Given Williams’ own attitudes toward poetry, we may safely choose the romantic version of an imagist interpretation. In this version of “The Red Wheelbarrow,” the objects themselves draw their importance because of their particularity and the infusion of symbolic power inherent in the poet’s choice of them. The smallness of the poem and simplicity of description evoke an intimate world. The wheelbarrow, rain, and white chickens may suggest innocence, wholesomeness, and earthiness. Wheelbarrows are instruments of farming, or perhaps a child’s toy; rain often symbolizes purity; chickens are also a homely symbol of a farm. What then, distinguishes this poem from “normal” language, or prevents it from being overly bland and simple, if not the expectations of coherence and structure that Culler describes? Essentially, we can point to the choice of objects combined with the clean, spacious manner of description. The combination of details is important in suggesting the image of America at its most home-spun and concrete in a way that would not have been possible with different selection of objects or style of presentation. The significance of “The Red Wheelbarrow” may lie in the purity and physicality conveyed by its simple, direct language. The lines “so much depends/upon” support this interpretation of the poem, pointing to the power of objects to evoke emotions.
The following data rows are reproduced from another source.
Calculations on monoclinic Bi₂Si₂O₇ (C2/m) (+1% equibiaxial strain in (001), other strain components zero) with DD-r2SCANH yield a calculated band-gap energy of 4.26 eV.

With PBEsol, we obtain for tetragonal potassium strontium arsenide KSrAs (P4/nmm) an electron band mass of 0.22 m_0.

With rev-vdW-DF2, we obtain for BaP2O4H4 (Ccce) (+1% uniaxial strain along [001], other dimensions held) a calculated lowest direct bandgap of 5.136 eV.

Calculations on tetragonal HgPb₄SeTe₄ (I4/mmm) with SCAN yield a median optical excitation energy of 1.970 eV.

Calculations on trigonal BaSi₂ with r2SCAN yield an electronic DOS in a window of about ±0.2 eV centered on the Fermi energy of 0.277 states/eV per atom and an average v_F of 5.694 10⁵ m/s.

Calculations on Ba2AuAg3Ge4 (P-4m2) (at 1.5 GPa) with r2SCAN yield an electronic DOS in a window of about ±0.2 eV centered on the Fermi energy of 0.450 states/eV per atom.

Calculations on chalcopyrite AlAgTe₂ (biaxial ε_∥ = -1.5%, (100) plane) with PET-MAD-S 1.6+D3(BJ) (machine-learned potential) yield a total energy per atom referenced to zero strain of 2.087 meV atom⁻¹ and a mean in-plane stress σ_∥ (positive = tensile) of -0.730 GPa.

With r2SCAN+D3(BJ), we obtain for monoclinic C₂N₂O₆S₂ (C2/c) (under 6 GPa pressure) a volume per atom of 10.5 Å3/atom.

DFT results

With r2SCAN+rVV10, we obtain for an unsupported (100) nanosheet comprising 6 cationic layers of orthorhombic Pbcn-HfO₂ (indexed on a 4.9 × 5.7 × 5.2 Å cell, with 1 H2O taken up on each face per 30 Å² cell) (remark: not checked against measurements; sensitive to the arrangement of H; the k-mesh can miss a band edge) a mean electron affinity χ of the two faces, referenced to the bulk conduction band minimum of 2.14 eV.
DFT results

Calculations on Ir₆Hf₃TiY₂ [No. 71] with optB88-vdW (remark: doubtful: it includes the strain energy of another functional's geometry) yield a formation energy of -0.89 eV per atom. Calculations on ordered Cs₁.₅Li₁.₅As [No. 166] with DFT (r2SCAN) yield a formation energy of -0.63 eV per atom. With PET-MAD-S 1.6 (machine-learned potential), we obtain for Si4Ge3Sn [Amm2] a volume per atom of 22.8 Å^3/atom. With rev-vdW-DF2, we obtain for Au₃Lu₂Y [No. 123] (remark: doubtful) an optical constant k at λ = 589 nm of 2.374.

We need not believe that the objects are intrinsicly important, since our concept of a poetic persona moved by the objects is enough to justify their significance. Thus, there is a simple approach to interpretation which still takes into account formal qualities, significance, and coherence.

However, it is not so much the particular interpretation that is important as the conviction that the most complex arrangement is not necessarily the best. While Culler presents a logical explanation of the conventions that govern interpretation, he is not clear enough in showing that they are merely conventions which may be overused. One such convention is the idea that “the richest organization compatible with the data is to be preferred” (174). This idea seems a response to the troublesome simplicity of such poems as “The Red Wheelbarrow.” The fascinating complexity of many structuralist readings seems unfairly belaboured, perhaps for the sake of alleviating the fear that anything can be poetry. We may make a simpler definition of coherence: coherence may simply be most reasonable organization compatible with the data. Essentially, the poem’s sparsity and simplicity question the validity of the traditional qualities attributed to poetry. Rather than stretch logic in order to apply conventional methods of interpretation, we should expect the poem to determine the conventions.

Works Cited

“Unsigned Review, Poet of an Industrial Society.” Times Literary Supplement. No. 2,609, 1 February 1952, 95. Rpt. in William Carlos Williams: The Critical Heritage. Ed. Charles Doyle. London: Routledge & Kegan Paul, Ltd, 1980.

Rapp, Carl. William Carlos Williams and Romantic Idealism. Hanover and London: University Press of New England, 1984.

Tapscott, Stephen. American Beauty: William Carlos Williams and the Modernist Whitman. New York: Columbia University Press, 1984.